Furthermore, significant numbers of teachers from all disciplines quit within their first three years because they were not sufficiently prepared or are no longer willing to deal with the demands, stress and intensity of the job. And, as Matthew Di Carlo of the Shanker Blog pointed out last year, the attrition rates in other professions are also relatively high and this may actually be a good thing, especially for K-12 education, as it helps weed out those who are ill-prepared or ill-suited for the profession.

Of course it’s not just about retaining STEM teachers. It is also about attracting them to the profession in the first place. STEM graduates tend to have more remunerative options than humanities and social science graduates, like working for a biotech or software company. To this end, the White House announced last week the creation of an elite STEM Master Teacher Corps, the members of which will serve as models and inspiration for aspiring young STEM teachers, according to the Good Education report.

The Obama plan will begin this year with 50 teachers, expanding to more than 10,000 teachers over the next four years. These "master teachers" would be required to lead professional development and school reform efforts in their schools and districts, create lesson plans and novel strategies to improve their peers’ teaching, and mentor novice teachers to help keep them in the classroom. In exchange for all this extra labor, the “master teachers” will receive a national award recognizing their excellence and a stipend of $20,000 per year.

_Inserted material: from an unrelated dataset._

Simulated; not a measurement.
{"formula": "NaFeO2", "space_group": "P4_12_12", "property": "phonon spectrum", "method": {"name": "harmonic phonons by finite displacements in r²SCAN+U", "program": "The DFT code for the forces and phonopy 4.13 for the interpolation, with our own scripts for the force constants and sums", "known_error": "In our tests of r²SCAN on magnetic insulators, mostly with a U, the highest optical frequency at Γ, without any longitudinal shift, was typically 1% from the measured one and at worst 35% (17 crystals), and the entropy, which lacks the spins' part, up to 22% too low (4)."}, "notes": ["The force constants are from frozen waves at 6 distinct wavevectors, on a superlattice that is at least 11 Å across.", "The LO–TO splitting is from Born charges and ε∞ found by perturbation theory with PBEsol+U, on the crystal as relaxed in PBEsol+U, with a U of 3.5 eV on Fe, so the longitudinal modes and the highest frequency are less sure than the rest.", "The sums over the modes are given whether or not the crystal survives to each temperature, and leave out anharmonicity, thermal expansion and the spins' part.", "An instability between the calculated wavevectors could be missed, as could a weak one to a uniform strain.", "The Debye temperature is that of a Debye spectrum with the same mean frequency, and can lie far from the usual one, which rests on the sound waves.", "The dispersion's lines are in the reciprocal axes of the conventional cell, and run from Γ up to the wave that doubles the primitive cell. A point with * is interpolated, which is least sure for the lowest branches, and can make a real mode imaginary. At ζ = 0 the longitudinal modes have their shift for that direction.", "The remaining notes are on the crystal's structure and ground state.", "A real form can lie above another if it is made at high pressure or temperature. DFT can also misrank two forms, as r²SCAN puts rutile above anatase, and hcp Co above bcc.", "In our tests on oxides, the gap in r²SCAN with a U missed measured ones by 0.5 eV on average, and was about as often too wide as too narrow.", "r²SCAN+U can choose the wrong magnetic order, or give one to a crystal that really has none."], "values": {"has_imaginary_modes": false, "highest_frequency_cm-1": 745, "optical_frequencies_at_gamma_cm-1": [54, 110, 110, 129, 148, 150, 150, 156, 159, 165, 189, 198, 210, 225, 225, 239, 239, 244, 252, 252, 271, 281, 283, 283, 298, 299, 299, 320, 340, 412, 412, 419, 446, 465, 472, 497, 497, 619, 633, 635, 637, 637, 732, 732, 740], "frequencies_at_zone_boundary_cm-1": {"M": [42, 42, 67, 67, 124, 124, 127, 127, 138, 138, 143, 143, 160, 160, 178, 178, 192, 192, 242, 242, 247, 247, 251, 251, 289, 289, 302, 302, 318, 318, 319, 319, 448, 448, 455, 455, 474, 474, 490, 490, 628, 628, 628, 628, 739, 739, 745, 745], "X": [54, 54, 88, 88, 104, 104, 120, 120, 139, 139, 162, 162, 169, 169, 194, 194, 202, 202, 218, 218, 254, 254, 279, 279, 284, 284, 289, 289, 316, 316, 325, 325, 418, 418, 452, 452, 480, 480, 490, 490, 624, 624, 636, 636, 732, 732, 744, 744], "A": [63, 63, 63, 63, 120, 120, 120, 120, 150, 150, 150, 150, 177, 177, 177, 177, 230, 230, 230, 230, 240, 240, 240, 240, 284, 284, 284, 284, 317, 317, 317, 317, 440, 440, 440, 440, 495, 495, 495, 495, 628, 628, 628, 628, 742, 742, 742, 742], "R": [65, 65, 86, 86, 117, 117, 122, 122, 147, 147, 173, 173, 182, 182, 186, 186, 215, 215, 232, 232, 241, 241, 251, 251, 273, 273, 290, 290, 318, 318, 321, 321, 415, 415, 462, 462, 463, 463, 506, 506, 625, 625, 636, 636, 731, 731, 744, 744], "Z": [76, 76, 79, 79, 101, 101, 128, 128, 171, 171, 174, 174, 192, 192, 196, 196, 213, 213, 223, 223, 254, 254, 255, 255, 260, 260, 291, 291, 304, 304, 333, 333, 414, 414, 434, 434, 471, 471, 506, 506, 635, 635, 636, 636, 731, 731, 738, 738]}, "dispersion_cm-1": {"(ζ, 0, 0)": {"ζ = 0": [0, 0, 0, 54, 110, 110, 129, 148, 150, 156, 159, 160, 165, 189, 198, 210, 225, 229, 239, 242, 244, 252, 254, 271, 281, 283, 284, 298, 299, 312, 320, 340, 412, 419, 434, 446, 465, 472, 497, 497, 619, 633, 635, 637, 723, 732, 740, 740], "ζ = 1/4*": [44, 49, 62, 80, 101, 111, 121, 129, 142, 143, 144, 162, 172, 187, 192, 197, 210, 228, 232, 233, 244, 263, 268, 274, 278, 282, 285, 294, 309, 315, 320, 334, 413, 420, 440, 461, 462, 474, 493, 499, 620, 631, 635, 637, 727, 733, 742, 742], "ζ = 1/2": [54, 54, 88, 88, 104, 104, 120, 120, 139, 139, 162, 162, 169, 169, 194, 194, 202, 202, 218, 218, 254, 254, 279, 279, 284, 284, 289, 289, 316, 316, 325, 325, 418, 418, 452, 452, 480, 480, 490, 490, 624, 624, 636, 636, 732, 732, 744, 744]}, "(ζ, ζ, 0)": {"ζ = 0": [0, 0, 0, 54, 110, 110, 129, 148, 150, 156, 159, 160, 165, 189, 198, 210, 225, 229, 239, 242, 244, 252, 254, 271, 281, 283, 284, 298, 299, 312, 320, 340, 412, 419, 434, 446, 465, 472, 497, 497, 619, 633, 635, 637, 723, 732, 740, 740], "ζ = 1/4*": [40, 65, 74, 98, 104, 109, 110, 125, 128, 139, 143, 154, 170, 175, 180, 192, 210, 225, 225, 241, 247, 253, 265, 276, 278, 285, 288, 299, 309, 316, 321, 330, 425, 425, 449, 458, 464, 475, 493, 498, 620, 629, 633, 639, 730, 736, 742, 743], "ζ = 1/2": [42, 42, 67, 67, 124, 124, 127, 127, 138, 138, 143, 143, 160, 160, 178, 178, 192, 192, 242, 242, 247, 247, 251, 251, 289, 289, 302, 302, 318, 318, 319, 319, 448, 448, 455, 455, 474, 474, 490, 490, 628, 628, 628, 628, 739, 739, 745, 745]}, "(0, 0, ζ)": {"ζ = 0": [0, 0, 0, 54, 110, 110, 129, 148, 150, 150, 156, 159, 165, 190, 198, 210, 225, 225, 239, 239, 244, 252, 252, 280, 281, 283, 283, 298, 299, 299, 322, 340, 412, 412, 419, 446, 465, 490, 497, 497, 633, 635, 637, 637, 723, 732, 732, 740], "ζ = 1/4*": [38, 39, 70, 73, 112, 118, 124, 126, 142, 164, 168, 172, 179, 194, 202, 208, 211, 215, 231, 242, 243, 243, 269, 270, 270, 275, 276, 294, 296, 317, 317, 340, 410, 417, 421, 443, 466, 482, 496, 508, 634, 635, 637, 637, 726, 732, 735, 740], "ζ = 1/2": [76, 76, 79, 79, 101, 101, 128, 128, 171, 171, 174, 174, 192, 192, 196, 196, 213, 213, 223, 223, 254, 254, 255, 255, 260, 260, 291, 291, 304, 304, 333, 333, 414, 414, 434, 434, 471, 471, 506, 506, 635, 635, 636, 636, 731, 731, 738, 738]}}, "density_of_states": {"bin_width_cm-1": 40, "percent_of_modes": [0, 6, 7, 10, 10, 9, 11, 10, 4, 0, 4, 8, 4, 0, 0, 8, 0, 0, 8]}, "mean_frequency_cm-1": 324, "mean_frequency_by_element_cm-1": {"Na": 196, "Fe": 275, "O": 413}, "debye_temperature_of_the_mean_frequency_K": 622, "widest_gap_cm-1": 109, "branch_groups": [{"branches": 32, "range_cm-1": [0, 340], "kinetic_energy_percent": {"Na": 37, "O": 36, "Fe": 27}}, {"branches": 8, "range_cm-1": [410, 510], "kinetic_energy_percent": {"O": 69, "Fe": 29}}, {"branches": 4, "range_cm-1": [619, 640], "kinetic_energy_percent": {"O": 85, "Fe": 15}}, {"branches": 4, "range_cm-1": [723, 745], "kinetic_energy_percent": {"O": 91}}], "zero_point_energy_meV_per_atom": 60.3, "vibrational_free_energy_meV_per_atom": {"50 K": 60, "100 K": 58, "200 K": 47, "298 K": 28, "600 K": -67, "1000 K": -249}, "vibrational_entropy_J_per_K_mol_atoms": {"50 K": 1.7, "100 K": 5.9, "200 K": 14.8, "298 K": 22.0, "600 K": 37.3, "1000 K": 49.6}, "isochoric_heat_capacity_J_per_K_mol_atoms": {"50 K": 3.5, "100 K": 9.2, "200 K": 16.4, "298 K": 19.8, "600 K": 23.4, "1000 K": 24.3}, "isochoric_specific_heat_at_298_K_J_per_g_K": 0.716, "mean_on_site_force_constant_N_per_m": {"Na": 61, "Fe": 351, "O": 202}, "rms_displacement_along_one_axis_at_298_K_Å": {"Na": 0.137, "Fe": 0.087, "O": 0.112}, "rms_displacement_along_one_axis_at_0_K_Å": {"Na": 0.069, "Fe": 0.042, "O": 0.062}, "rms_displacement_by_axis_at_298_K_Å": {"Na": {"c": 0.108, "perpendicular to c": 0.15}, "Fe": {"c": 0.082, "perpendicular to c": 0.089}, "O": {"c": 0.098, "perpendicular to c": 0.118}}}, "measured": ["Measured on NaFeO2 (phase not stated): heat capacity 84.52 J/(mol K) (298.15 K, 98.6% pure).", "Measured on NaFeO2 (phase not stated): heat capacity 84.24 J/(mol K) (296.11 K).", "Measured on NaFeO2 (phase not stated): standard entropy 22.1 J/(K·mol of atoms) (298 K).", "Measured on Na2Fe2O4 (phase not stated): standard entropy 176.56 J/(mol K) (298 K)."], "structure": {"cell": {"a": 5.562, "c": 7.185}, "sites": [["Na", "4a", 0.198, 0.198, 0], ["Fe", "4a", 0.8141, 0.8141, 0], ["O", "8b", 0.1464, 0.7783, 0.9636]], "relaxed_in": "r²SCAN+U (U = 2.5 eV on Fe)", "starting_structure": "a calculated one from the Materials Project"}, "ground_state": {"method": "r²SCAN+U", "program": "dft", "energy_above_hull_meV_per_atom": 10, "magnetic_order": "antiferromagnetic"}, "notes_on_the_results": {"notes": ["The optical frequencies at Γ are without the shift of the longitudinal modes, which takes none above the highest.", "The zone's boundary is listed only where a wave doubles the cell. The softest mode there has 49% of its kinetic energy on Na, 33% on O and 18% on Fe. Na moves furthest.", "The forces are those of its calculated antiferromagnetic order at 0 K.", "The remaining notes are on the crystal's structure and ground state.", "The crystal lies 10 meV per atom above another structure of this formula, one from the Materials Project in space group R-3m."]}, "run_times": {"this_property": ["r²SCAN+U single point (16 atoms, 4×4×4 k-mesh, spin-polarised): 39 s on 4 vCPUs (AMD EPYC).", "r²SCAN+U single point, 60 runs (spin-polarised): from 12 s (16 atoms, 4×4×4 k-mesh) to 35 s (32 atoms, 32 k-points) on 16 vCPUs (AMD EPYC), summing to 26 min.", "PBEsol+U single point, 2 runs (16 atoms, spin-polarised): 11 s (36 k-points) and 27 s (192 k-points) on 4 vCPUs (AMD EPYC).", "PBEsol+U relaxation (16 atoms, 36 k-points, spin-polarised, 5 steps): 23 s on 4 vCPUs (AMD EPYC).", "PBEsol+U single point with band energies, 2 runs (16 atoms, 192 k-points, spin-polarised): 15 s (bands at 20 k-points) and 19 s (bands at 55 k-points) on 16 vCPUs (AMD EPYC).", "PBEsol+U single point with band energies (16 atoms, 192 k-points, bands at 10 k-points, spin-polarised): 36 s on 4 vCPUs (AMD EPYC).", "PBEsol+U DFPT permittivity and Born charges with their ground state (16 atoms, 64 k-points, further k-points of its own for the field's response, spin-polarised): 41 s on 16 vCPUs (AMD EPYC).", "phonopy, phonon spectrum and thermal properties from given force constants (16 atoms): 4 s on 4 vCPUs (AMD EPYC).", "phonopy, phonon density of states from given force constants (16 atoms): 3 s on 4 vCPUs (AMD EPYC).", "phonopy, phonon dispersion from given force constants (16 atoms): 2 s on 4 vCPUs (AMD EPYC).", "Together these used 7.3 vCPU-hours."]}}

The Good Education article suggests that while the stipend “might not put them on par with a hot programmer at Google, the compensation will close some of the gap and make their salaries competitive with other careers they might be qualified for.”

Now $20,000 might seem like a substantial sum of money, particularly when many teachers are making only $40,000 per year (or less). However, for a teacher earning $30-40,000 per year base pay, their new salary would hardly be competitive with the IT or Biotech industries. Furthermore, Good’s estimation looks only at the take home pay, not the amount of pay relative to the amount of labor, status and stress.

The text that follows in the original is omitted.